- WORK INSTRUCTION -
Beginning with the first entry, print all the records exactly.
--------------------
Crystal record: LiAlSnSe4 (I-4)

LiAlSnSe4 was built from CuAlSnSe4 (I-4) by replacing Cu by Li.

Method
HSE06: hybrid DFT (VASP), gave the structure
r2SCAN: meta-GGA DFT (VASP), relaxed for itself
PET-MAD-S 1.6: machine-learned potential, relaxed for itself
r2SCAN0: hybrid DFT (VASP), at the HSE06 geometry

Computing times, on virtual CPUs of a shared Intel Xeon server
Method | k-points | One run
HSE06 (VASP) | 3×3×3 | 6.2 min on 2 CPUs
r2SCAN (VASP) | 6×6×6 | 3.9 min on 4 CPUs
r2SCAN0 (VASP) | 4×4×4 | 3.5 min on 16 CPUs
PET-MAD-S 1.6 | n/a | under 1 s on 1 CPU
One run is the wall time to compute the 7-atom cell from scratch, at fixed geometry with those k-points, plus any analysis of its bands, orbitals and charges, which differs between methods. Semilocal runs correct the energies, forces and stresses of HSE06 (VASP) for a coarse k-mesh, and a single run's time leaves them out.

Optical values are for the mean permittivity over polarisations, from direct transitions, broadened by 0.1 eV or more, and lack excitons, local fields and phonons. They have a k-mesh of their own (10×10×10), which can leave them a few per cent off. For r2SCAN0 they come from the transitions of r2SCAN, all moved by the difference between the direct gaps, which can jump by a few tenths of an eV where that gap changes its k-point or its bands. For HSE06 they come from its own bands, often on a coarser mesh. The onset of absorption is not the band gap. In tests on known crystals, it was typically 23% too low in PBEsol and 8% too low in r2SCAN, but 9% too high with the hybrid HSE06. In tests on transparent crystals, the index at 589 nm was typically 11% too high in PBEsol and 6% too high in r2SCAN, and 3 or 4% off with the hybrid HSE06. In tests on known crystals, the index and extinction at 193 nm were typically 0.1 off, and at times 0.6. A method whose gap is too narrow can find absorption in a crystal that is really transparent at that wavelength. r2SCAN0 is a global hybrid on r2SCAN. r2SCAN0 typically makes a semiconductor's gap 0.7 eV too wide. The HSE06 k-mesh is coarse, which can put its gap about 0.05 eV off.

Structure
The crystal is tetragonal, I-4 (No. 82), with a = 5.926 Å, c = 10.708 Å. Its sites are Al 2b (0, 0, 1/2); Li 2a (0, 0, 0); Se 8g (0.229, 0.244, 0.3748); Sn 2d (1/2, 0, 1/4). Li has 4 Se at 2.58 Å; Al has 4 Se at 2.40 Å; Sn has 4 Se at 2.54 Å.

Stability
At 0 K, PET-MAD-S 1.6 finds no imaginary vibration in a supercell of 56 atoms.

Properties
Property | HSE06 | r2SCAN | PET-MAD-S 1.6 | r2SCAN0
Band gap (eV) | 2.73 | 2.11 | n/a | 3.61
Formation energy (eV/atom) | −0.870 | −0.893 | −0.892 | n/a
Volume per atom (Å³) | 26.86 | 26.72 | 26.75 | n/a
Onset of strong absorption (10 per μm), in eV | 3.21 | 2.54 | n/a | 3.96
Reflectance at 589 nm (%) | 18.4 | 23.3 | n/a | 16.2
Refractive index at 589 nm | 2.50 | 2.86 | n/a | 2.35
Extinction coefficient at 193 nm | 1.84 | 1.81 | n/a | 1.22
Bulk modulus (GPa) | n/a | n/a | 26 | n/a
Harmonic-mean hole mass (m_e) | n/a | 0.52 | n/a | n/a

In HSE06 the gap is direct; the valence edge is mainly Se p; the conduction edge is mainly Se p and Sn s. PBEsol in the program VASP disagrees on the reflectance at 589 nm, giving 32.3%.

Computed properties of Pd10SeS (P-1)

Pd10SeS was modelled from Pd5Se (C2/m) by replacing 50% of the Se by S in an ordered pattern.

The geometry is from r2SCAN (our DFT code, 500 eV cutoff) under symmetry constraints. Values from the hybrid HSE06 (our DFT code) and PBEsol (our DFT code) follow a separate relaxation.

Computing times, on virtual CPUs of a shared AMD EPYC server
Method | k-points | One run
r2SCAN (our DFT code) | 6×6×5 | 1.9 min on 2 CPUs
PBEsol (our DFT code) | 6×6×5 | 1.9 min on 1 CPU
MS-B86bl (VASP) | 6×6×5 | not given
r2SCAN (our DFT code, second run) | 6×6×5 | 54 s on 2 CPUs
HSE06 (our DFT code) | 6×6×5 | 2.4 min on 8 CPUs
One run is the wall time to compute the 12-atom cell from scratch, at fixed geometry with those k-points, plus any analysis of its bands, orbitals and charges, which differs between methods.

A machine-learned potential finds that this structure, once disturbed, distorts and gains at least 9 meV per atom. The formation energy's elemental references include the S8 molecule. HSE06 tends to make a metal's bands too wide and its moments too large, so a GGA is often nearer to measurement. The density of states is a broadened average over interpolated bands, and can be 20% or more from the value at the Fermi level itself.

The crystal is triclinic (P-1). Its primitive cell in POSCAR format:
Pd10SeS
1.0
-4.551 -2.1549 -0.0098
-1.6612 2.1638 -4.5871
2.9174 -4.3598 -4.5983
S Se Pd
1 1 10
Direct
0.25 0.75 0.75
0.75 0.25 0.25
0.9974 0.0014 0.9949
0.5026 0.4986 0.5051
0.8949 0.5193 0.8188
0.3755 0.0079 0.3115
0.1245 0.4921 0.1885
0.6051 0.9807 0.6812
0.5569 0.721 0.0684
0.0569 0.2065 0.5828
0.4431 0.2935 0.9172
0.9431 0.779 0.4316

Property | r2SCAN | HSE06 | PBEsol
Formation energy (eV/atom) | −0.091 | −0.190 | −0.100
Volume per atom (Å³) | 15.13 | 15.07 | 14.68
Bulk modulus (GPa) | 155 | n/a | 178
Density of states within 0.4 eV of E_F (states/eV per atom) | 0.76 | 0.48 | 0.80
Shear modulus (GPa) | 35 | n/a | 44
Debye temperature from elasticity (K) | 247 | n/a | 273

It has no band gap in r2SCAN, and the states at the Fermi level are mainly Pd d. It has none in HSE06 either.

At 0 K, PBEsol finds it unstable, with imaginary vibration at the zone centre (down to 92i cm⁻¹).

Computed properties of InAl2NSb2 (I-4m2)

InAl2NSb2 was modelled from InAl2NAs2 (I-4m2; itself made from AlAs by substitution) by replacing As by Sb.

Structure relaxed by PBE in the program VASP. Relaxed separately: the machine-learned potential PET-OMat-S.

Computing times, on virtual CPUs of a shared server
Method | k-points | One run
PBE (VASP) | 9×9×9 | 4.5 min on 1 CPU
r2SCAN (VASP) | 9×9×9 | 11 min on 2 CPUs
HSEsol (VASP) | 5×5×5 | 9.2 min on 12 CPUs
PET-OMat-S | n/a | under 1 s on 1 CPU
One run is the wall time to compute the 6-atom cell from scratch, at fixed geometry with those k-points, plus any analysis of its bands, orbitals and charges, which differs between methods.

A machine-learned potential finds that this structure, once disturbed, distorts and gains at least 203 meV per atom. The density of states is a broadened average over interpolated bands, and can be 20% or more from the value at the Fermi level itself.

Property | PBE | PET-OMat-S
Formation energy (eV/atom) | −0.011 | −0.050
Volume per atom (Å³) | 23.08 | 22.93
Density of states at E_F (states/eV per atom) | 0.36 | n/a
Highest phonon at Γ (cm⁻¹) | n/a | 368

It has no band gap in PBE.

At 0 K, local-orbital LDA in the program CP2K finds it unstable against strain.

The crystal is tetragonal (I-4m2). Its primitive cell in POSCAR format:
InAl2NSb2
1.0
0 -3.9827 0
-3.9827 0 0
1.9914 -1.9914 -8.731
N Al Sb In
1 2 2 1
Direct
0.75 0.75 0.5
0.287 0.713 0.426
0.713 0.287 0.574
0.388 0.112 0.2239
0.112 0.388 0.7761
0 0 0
--------------------
- YOUR RESPONSE -
Crystal record: LiAlSnSe4 (I-4)

LiAlSnSe4 was built from CuAlSnSe4 (I-4) by replacing Cu by Li.

Method
HSE06: hybrid DFT (VASP), gave the structure
r2SCAN: meta-GGA DFT (VASP), relaxed for itself
PET-MAD-S 1.6: machine-learned potential, relaxed for itself
r2SCAN0: hybrid DFT (VASP), at the HSE06 geometry

Computing times, on virtual CPUs of a shared Intel Xeon server
Method | k-points | One run
HSE06 (VASP) | 3×3×3 | 6.2 min on 2 CPUs
r2SCAN (VASP) | 6×6×6 | 3.9 min on 4 CPUs
r2SCAN0 (VASP) | 4×4×4 | 3.5 min on 16 CPUs
PET-MAD-S 1.6 | n/a | under 1 s on 1 CPU
One run is the wall time to compute the 7-atom cell from scratch, at fixed geometry with those k-points, plus any analysis of its bands, orbitals and charges, which differs between methods. Semilocal runs correct the energies, forces and stresses of HSE06 (VASP) for a coarse k-mesh, and a single run's time leaves them out.

Optical values are for the mean permittivity over polarisations, from direct transitions, broadened by 0.1 eV or more, and lack excitons, local fields and phonons. They have a k-mesh of their own (10×10×10), which can leave them a few per cent off. For r2SCAN0 they come from the transitions of r2SCAN, all moved by the difference between the direct gaps, which can jump by a few tenths of an eV where that gap changes its k-point or its bands. For HSE06 they come from its own bands, often on a coarser mesh. The onset of absorption is not the band gap. In tests on known crystals, it was typically 23% too low in PBEsol and 8% too low in r2SCAN, but 9% too high with the hybrid HSE06. In tests on transparent crystals, the index at 589 nm was typically 11% too high in PBEsol and 6% too high in r2SCAN, and 3 or 4% off with the hybrid HSE06. In tests on known crystals, the index and extinction at 193 nm were typically 0.1 off, and at times 0.6. A method whose gap is too narrow can find absorption in a crystal that is really transparent at that wavelength. r2SCAN0 is a global hybrid on r2SCAN. r2SCAN0 typically makes a semiconductor's gap 0.7 eV too wide. The HSE06 k-mesh is coarse, which can put its gap about 0.05 eV off.

Structure
The crystal is tetragonal, I-4 (No. 82), with a = 5.926 Å, c = 10.708 Å. Its sites are Al 2b (0, 0, 1/2); Li 2a (0, 0, 0); Se 8g (0.229, 0.244, 0.3748); Sn 2d (1/2, 0, 1/4). Li has 4 Se at 2.58 Å; Al has 4 Se at 2.40 Å; Sn has 4 Se at 2.54 Å.

Stability
At 0 K, PET-MAD-S 1.6 finds no imaginary vibration in a supercell of 56 atoms.

Properties
Property | HSE06 | r2SCAN | PET-MAD-S 1.6 | r2SCAN0
Band gap (eV) | 2.73 | 2.11 | n/a | 3.61
Formation energy (eV/atom) | −0.870 | −0.893 | −0.892 | n/a
Volume per atom (Å³) | 26.86 | 26.72 | 26.75 | n/a
Onset of strong absorption (10 per μm), in eV | 3.21 | 2.54 | n/a | 3.96
Reflectance at 589 nm (%) | 18.4 | 23.3 | n/a | 16.2
Refractive index at 589 nm | 2.50 | 2.86 | n/a | 2.35
Extinction coefficient at 193 nm | 1.84 | 1.81 | n/a | 1.22
Bulk modulus (GPa) | n/a | n/a | 26 | n/a
Harmonic-mean hole mass (m_e) | n/a | 0.52 | n/a | n/a

In HSE06 the gap is direct; the valence edge is mainly Se p; the conduction edge is mainly Se p and Sn s. PBEsol in the program VASP disagrees on the reflectance at 589 nm, giving 32.3%.

Computed properties of Pd10SeS (P-1)

Pd10SeS was modelled from Pd5Se (C2/m) by replacing 50% of the Se by S in an ordered pattern.

The geometry is from r2SCAN (our DFT code, 500 eV cutoff) under symmetry constraints. Values from the hybrid HSE06 (our DFT code) and PBEsol (our DFT code) follow a separate relaxation.

Computing times, on virtual CPUs of a shared AMD EPYC server
Method | k-points | One run
r2SCAN (our DFT code) | 6×6×5 | 1.9 min on 2 CPUs
PBEsol (our DFT code) | 6×6×5 | 1.9 min on 1 CPU
MS-B86bl (VASP) | 6×6×5 | not given
r2SCAN (our DFT code, second run) | 6×6×5 | 54 s on 2 CPUs
HSE06 (our DFT code) | 6×6×5 | 2.4 min on 8 CPUs
One run is the wall time to compute the 12-atom cell from scratch, at fixed geometry with those k-points, plus any analysis of its bands, orbitals and charges, which differs between methods.

A machine-learned potential finds that this structure, once disturbed, distorts and gains at least 9 meV per atom. The formation energy's elemental references include the S8 molecule. HSE06 tends to make a metal's bands too wide and its moments too large, so a GGA is often nearer to measurement. The density of states is a broadened average over interpolated bands, and can be 20% or more from the value at the Fermi level itself.

The crystal is triclinic (P-1). Its primitive cell in POSCAR format:
Pd10SeS
1.0
-4.551 -2.1549 -0.0098
-1.6612 2.1638 -4.5871
2.9174 -4.3598 -4.5983
S Se Pd
1 1 10
Direct
0.25 0.75 0.75
0.75 0.25 0.25
0.9974 0.0014 0.9949
0.5026 0.4986 0.5051
0.8949 0.5193 0.8188
0.3755 0.0079 0.3115
0.1245 0.4921 0.1885
0.6051 0.9807 0.6812
0.5569 0.721 0.0684
0.0569 0.2065 0.5828
0.4431 0.2935 0.9172
0.9431 0.779 0.4316

Property | r2SCAN | HSE06 | PBEsol
Formation energy (eV/atom) | −0.091 | −0.190 | −0.100
Volume per atom (Å³) | 15.13 | 15.07 | 14.68
Bulk modulus (GPa) | 155 | n/a | 178
Density of states within 0.4 eV of E_F (states/eV per atom) | 0.76 | 0.48 | 0.80
Shear modulus (GPa) | 35 | n/a | 44
Debye temperature from elasticity (K) | 247 | n/a | 273

It has no band gap in r2SCAN, and the states at the Fermi level are mainly Pd d. It has none in HSE06 either.

At 0 K, PBEsol finds it unstable, with imaginary vibration at the zone centre (down to 92i cm⁻¹).

Computed properties of InAl2NSb2 (I-4m2)

InAl2NSb2 was modelled from InAl2NAs2 (I-4m2; itself made from AlAs by substitution) by replacing As by Sb.

Structure relaxed by PBE in the program VASP. Relaxed separately: the machine-learned potential PET-OMat-S.

Computing times, on virtual CPUs of a shared server
Method | k-points | One run
PBE (VASP) | 9×9×9 | 4.5 min on 1 CPU
r2SCAN (VASP) | 9×9×9 | 11 min on 2 CPUs
HSEsol (VASP) | 5×5×5 | 9.2 min on 12 CPUs
PET-OMat-S | n/a | under 1 s on 1 CPU
One run is the wall time to compute the 6-atom cell from scratch, at fixed geometry with those k-points, plus any analysis of its bands, orbitals and charges, which differs between methods.

A machine-learned potential finds that this structure, once disturbed, distorts and gains at least 203 meV per atom. The density of states is a broadened average over interpolated bands, and can be 20% or more from the value at the Fermi level itself.

Property | PBE | PET-OMat-S
Formation energy (eV/atom) | −0.011 | −0.050
Volume per atom (Å³) | 23.08 | 22.93
Density of states at E_F (states/eV per atom) | 0.36 | n/a
Highest phonon at Γ (cm⁻¹) | n/a | 368

It has no band gap in PBE.

At 0 K, local-orbital LDA in the program CP2K finds it unstable against strain.

The crystal is tetragonal (I-4m2). Its primitive cell in POSCAR format:
InAl2NSb2
1.0
0 -3.9827 0
-3.9827 0 0
1.9914 -1.9914 -8.731
N Al Sb In
1 2 2 1
Direct
0.75 0.75 0.5
0.287 0.713 0.426
0.713 0.287 0.574
0.388 0.112 0.2239
0.112 0.388 0.7761
0 0 0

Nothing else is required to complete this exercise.